Opponents of the tax warned major price increases will discourage smokers from switching to e-cigarettes, which according to Public Health England are 95 percent safer than tobacco rivals.

Four states the District of Columbia and several localities have already passed some form of e-cigarette tax. Maryland’s Montgomery Council passed a 30 percent tax on the wholesale price of e-cigarettes in May, 2015. (RELATED: Local Lawmakers Left Red Faced After Failure Of E-Cigarette Tax)

The Council expected to collect a cool $1.5 million to $2.5 million per year but the latest figures show the tax actually raised just $175,720 — roughly 80 percent short of what officials predicted.

A Tax Foundation report March 22 mapped the entire country showing which states have been most eager to hit vapers with excise taxes.

North Carolina, Minnesota, Kansas, Louisiana, the District of Columbia and three local jurisdictions have already imposed e-cig excise taxes. Another 23 states considered raising the cost of vapor products in 2015.

E-cigarettes are a relatively new product, debuting in the U.S. in 2007. As a consequence, there is still huge variation between states in terms of their taxation and regulation; many state legislators are in limbo about how to handle them.
※ ※ ※
**About this exercise:**
Using the article on e-cigarette taxes, answer these:
(a) What percentage tax on the wholesale price of e-cigarettes did Maryland's Montgomery Council pass in May, 2015?
(b) How many other states considered raising the cost of vapor products in 2015?
(c) In what year did e-cigarettes debut in the U.S.?
※ ※ ※
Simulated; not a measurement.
{"series": "Competing phases: Ruddlesden–Popper A₂TiO₄, stress-free", "what_changes": "A", "about": "These values are gathered from the members' own records, and the series may have further members that aren't given here. A pair of members is compared in the methods that have both. The methods disagree on it if two put it in opposite orders, each by more than any stated margin, and it's otherwise too close to tell if one is within that margin. Signs are counted likewise. A percentage is null where the mean size is within the margin. Agreement between methods doesn't show that they're right.", "quantities": [{"quantity": "its energy over the compounds into which it could split, in meV per formula unit", "methods_and_checks": ["DFT in VASP at 0 K, in small ordered cells, from structures that the learned potential PET-MAD proposed. Each functional has its own relaxations, but for HSE06, which is on the r²SCAN+rVV10 structures. For such cells it has no check against measurements."], "members": [{"member": "Ba", "r²SCAN+rVV10": -332.2, "PBEsol": -341.7, "LDA": -357.1, "HSE06": -360.5}, {"member": "Ca", "r²SCAN+rVV10": 165.8, "PBEsol": 122.6, "LDA": 179.0, "HSE06": 91.2}, {"member": "Sr", "r²SCAN+rVV10": -187.3, "PBEsol": -196.2, "LDA": -190.1, "HSE06": -207.7}], "agreement": {"margin": 1.5, "all methods": {"on_each_member's_sign": {"agree": 3, "disagree": 0}, "on_each_pair's_order": {"agree": 3, "disagree": 0}}, "PBEsol against r²SCAN+rVV10": {"on_each_member's_sign": {"agree": 3, "disagree": 0}, "on_each_pair's_order": {"agree": 3, "disagree": 0}, "mean_difference": -20.5, "mean_absolute_difference_as_percent_of_the_mean_size": 9.0, "mean_absolute_difference_in_changes_between_members_as_percent_of_their_mean_size": 6.9}, "LDA against r²SCAN+rVV10": {"on_each_member's_sign": {"agree": 3, "disagree": 0}, "on_each_pair's_order": {"agree": 3, "disagree": 0}, "mean_difference": -4.83, "mean_absolute_difference_as_percent_of_the_mean_size": 6.0, "mean_absolute_difference_in_changes_between_members_as_percent_of_their_mean_size": 7.7}, "HSE06 against r²SCAN+rVV10": {"on_each_member's_sign": {"agree": 3, "disagree": 0}, "on_each_pair's_order": {"agree": 3, "disagree": 0}, "mean_difference": -41.1, "mean_absolute_difference_as_percent_of_the_mean_size": 18.0, "mean_absolute_difference_in_changes_between_members_as_percent_of_their_mean_size": 10.9}}}]}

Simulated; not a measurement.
{"formula": "Cr2Pd9Sn", "space_group": "P4/mmm", "property": "magnetic ground state among collinear orders", "method": {"name": "r²SCAN", "program": "dft", "known_error": "On metals of V to Ni other than oxides and halides in our tests, it told rightly whether a magnet has a net moment or is an antiferromagnet in 82 of 96, made strong magnets' net moments 14% too large on average, and gave moments to 13 of 22 that have no magnetic order. Its competing phases and elements may have used any of our builds. Put on one zero, their energies agreed within 0.13 meV per atom in nine of ten, but about one magnetic run in fifty ended in another state."}, "notes": ["The moments are spins alone, and a site's is that within a sphere whose radius is about 0.4 of its atom's shortest bond.", "The values with spin–orbit coupling rest on a further run, with no atom moved and the spins started along c. All the others leave it out.", "r²SCAN puts the magnetic metals Cr, Fe and Co too low in energy beside many of their compounds, so one that has been made can seem unstable, most of all where that element is among its competing phases.", "Plain r²SCAN's moments in the antiferromagnetic metals that we tested were about right where the measured ones are large, but 1 to 2 μB too high where those are about 2 μB or less. Plain r²SCAN also gives moments, small or large, to many metals that have no magnetic order."], "caution": "Some of these results are doubtful; see the notes after them.", "values": {"magnetic_order": "antiferromagnetic", "kind_of_order_is_decided_in_this_method": true, "net_moment_μB_per_formula_unit": 0.0, "site_moments_μB": {"Cr": [3.42, -3.42]}, "with_spin_orbit": {"sizes_of_spin_moments_μB": {"Cr": 3.41}}, "without_it_on_the_same_k_points": {"sizes_of_spin_moments_μB": {"Cr": 3.42}}, "list_of_orders": [{"order": "the ground state's order (spins opposed in all of the Cr–Cr pairs at 3.78 Å, all at 3.94 Å and none at 7.92 Å)", "energy_meV_per_magnetic_atom": -111}, {"order": "spins opposed in all of the Cr–Cr pairs at 3.78 Å, all at 3.94 Å and all at 7.92 Å", "energy_meV_per_magnetic_atom": -107}, {"order": "spins opposed in none of the Cr–Cr pairs at 3.78 Å, all at 3.94 Å and none at 7.92 Å", "energy_meV_per_magnetic_atom": -1.5}, {"order": "parallel spins", "energy_meV_per_magnetic_atom": 0}]}, "structure": {"cell": {"a": 3.943, "c": 11.706}, "sites": [["Cr", "2g", 0, 0, 0.3385], ["Pd", "1c", 0.5, 0.5, 0], ["Pd", "2e", 0, 0.5, 0.5], ["Pd", "2h", 0.5, 0.5, 0.3364], ["Pd", "4i", 0, 0.5, 0.1723], ["Sn", "1a", 0, 0, 0]], "relaxed_in": "r²SCAN", "starting_structure": "a calculated one from the Alexandria database"}, "ground_state": {"method": "r²SCAN", "program": "dft", "energy_above_hull_meV_per_atom": 11}, "notes_on_the_results": {"notes": ["By their coarse meshes of k-points, the list's energies can be several meV off.", "Spins are opposed in all of the Cr–Cr pairs at 3.78 Å and in all at 3.94 Å.", "This is the lowest state found from 12 collinear starts. The list's distances and energies, per Cr, are from rougher runs with fewer k-points, on the structure relaxed from parallel spins. With the full k-points, and relaxed only where that promised a gain, this state lies 112 meV per Cr below parallel spins. Relaxing this order promised next to no gain, so its structure is the one to which the parallel start relaxed. The list leaves out further states, from +9.3 up."]}}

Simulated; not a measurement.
{"formula": "Hg5I2", "space_group": "C2/m", "property": "band gap", "method": {"name": "HSE06, without phonons or spin–orbit coupling, but for the values that name the coupling", "program": "dft", "known_error": "In our tests on 27 semiconductors to which it gave under 1 eV, HSE06 missed the measured gap by 0.2 eV on average."}, "notes": ["HSE06's band edges were sought on its k-mesh, at points where the ground state's bands lie at or near their edges, and where its own levels pointed to a narrower gap. So a place that symmetry doesn't fix is usually taken from those bands, and is only rough.", "The change that spin–orbit coupling makes to the gap is from HSE06 made self-consistent with it.", "In our tests on 16 gaps under 4 eV, HSE06 with the coupling was 0.2 eV narrower than measured on average, and it can be 1 eV narrower in an ionic crystal.", "Coordinates of k are in the reciprocal axes of the conventional cell."], "values": {"band_gap_eV": 0.63, "gap_type": "indirect", "valence_top_at": "near k = (0.73, 0, 0.06)", "conduction_bottom_at": "Γ", "least_direct_gap_eV": 1.05, "least_direct_gap_at": "Γ", "band_gap_with_spin_orbit_eV": 0.49, "least_direct_gap_with_spin_orbit_eV": 0.9}, "structure": {"cell": {"a": 11.493, "b": 6.673, "c": 6.926, "beta": 124.67}, "sites": [["Hg", "2a", 0, 0, 0], ["Hg", "4e", 0.25, 0.25, 0], ["Hg", "4i", 0.1267, 0, 0.5396], ["I", "4i", 0.3929, 0, 0.628]], "relaxed_in": "r²SCAN+rVV10", "starting_structure": "a calculated one from the Alexandria database"}, "ground_state": {"method": "r²SCAN+rVV10", "program": "dft", "energy_above_hull_meV_per_atom": 17, "band_gap_eV": 0.68, "band_gap_with_spin_orbit_eV": 0.52, "magnetic_order": "none"}, "run_times": {"this_property": ["HSE06 single point with band energies, 2 runs (7 atoms): 14 s (16 k-points, bands at 2 k-points) and 26 s (4×4×4 k-mesh, bands at 6 k-points) on 16 vCPUs (Intel Xeon).", "HSE06+SOC single point with band energies (7 atoms, 16 k-points, bands at 2 k-points): 98 s on 16 vCPUs (Intel Xeon).", "Together these used 37 vCPU-minutes."]}}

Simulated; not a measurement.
{"formula": "Cs4Ag3NpBr12", "space_group": "Im-3m", "property": "Mössbauer parameters", "of": {"nucleus": "237Np"}, "method": {"name": "r²SCAN", "program": "dft", "known_error": "In our tests its isomer shifts missed 6 measured ones by 6 mm/s on average, of a range of 92."}, "notes": ["The parameters are for atoms at rest. They are calculated with harder PAW data than usual. Velocities are for the γ ray of 59.54 keV. They are calculated without the U, on the structure and in the magnetic order that r²SCAN+U gave.", "The isomer shift is against NpAl₂, from the density at the nucleus by a straight line that is fitted to the measured shifts of 6 sites. So few sites, of which only one is in a metal, make the known error itself unsure. The one of Np(VI) was missed by 16 mm/s when it was left out of the fit.", "The remaining notes are on the crystal's structure and ground state.", "The ground state's moments on neptunium are the spins alone, without the orbital moments that spin–orbit coupling brings. The real moments on neptunium, and their order, may be quite different, or they may vanish.", "r²SCAN+U can choose the wrong magnetic order, or give one to a crystal that really has none."], "caution": "The crystal's structure or ground state is in some doubt; see the notes after the results.", "structure": {"cell": {"a": 11.169}, "sites": [["Cs", "8c", 0.25, 0.25, 0.25], ["Ag", "6b", 0, 0.5, 0.5], ["Np", "2a", 0, 0, 0], ["Br", "12d", 0.25, 0, 0.5], ["Br", "12e", 0.2454, 0, 0]], "relaxed_in": "r²SCAN+U (U = 1 eV on Np)", "starting_structure": "a calculated one from the Alexandria database"}, "values": {"sites": {"Np": {"isomer_shift_mm_per_s": 0, "quadrupole_coupling_mm_per_s": 0}}}, "ground_state": {"method": "r²SCAN+U", "program": "dft", "energy_above_hull_meV_per_atom": 19, "magnetic_order": "ferromagnetic", "kind_of_order_is_decided_in_this_method": false}, "notes_on_the_results": {"notes": ["No hyperfine field is given, since at Np it usually comes mostly from the 5f electrons' orbital moment, which needs spin–orbit coupling.", "The remaining notes are on the crystal's structure and ground state.", "The magnetic order is undecided, since the lowest states are too close to rank with confidence.", "The electrons with a U may settle in several states, and this is the lowest that a search found in this cell.", "The crystal comes out as a metal with its U, which suits insulators: a U favours moments, and an order of charges or orbitals that would open a gap can be missed."]}, "run_times": {"this_property": ["r²SCAN single point (20 atoms, 3×3×3 k-mesh, spin-polarised): 81 s on 4 vCPUs (Intel Xeon).", "r²SCAN single point (20 atoms, 5×5×5 k-mesh, spin-polarised): 44 s on 16 vCPUs (Intel Xeon).", "r²SCAN single point with electric field gradients, 2 runs (20 atoms, spin-polarised, 800 eV cutoff): 3.8 min (5×5×5 k-mesh) and 4.7 min (7×7×7 k-mesh) on 16 vCPUs (Intel Xeon).", "Together these used 2.5 vCPU-hours."]}}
※ ※ ※
**Written answer:**
(a) 30 percent
(b) 23
(c) 2007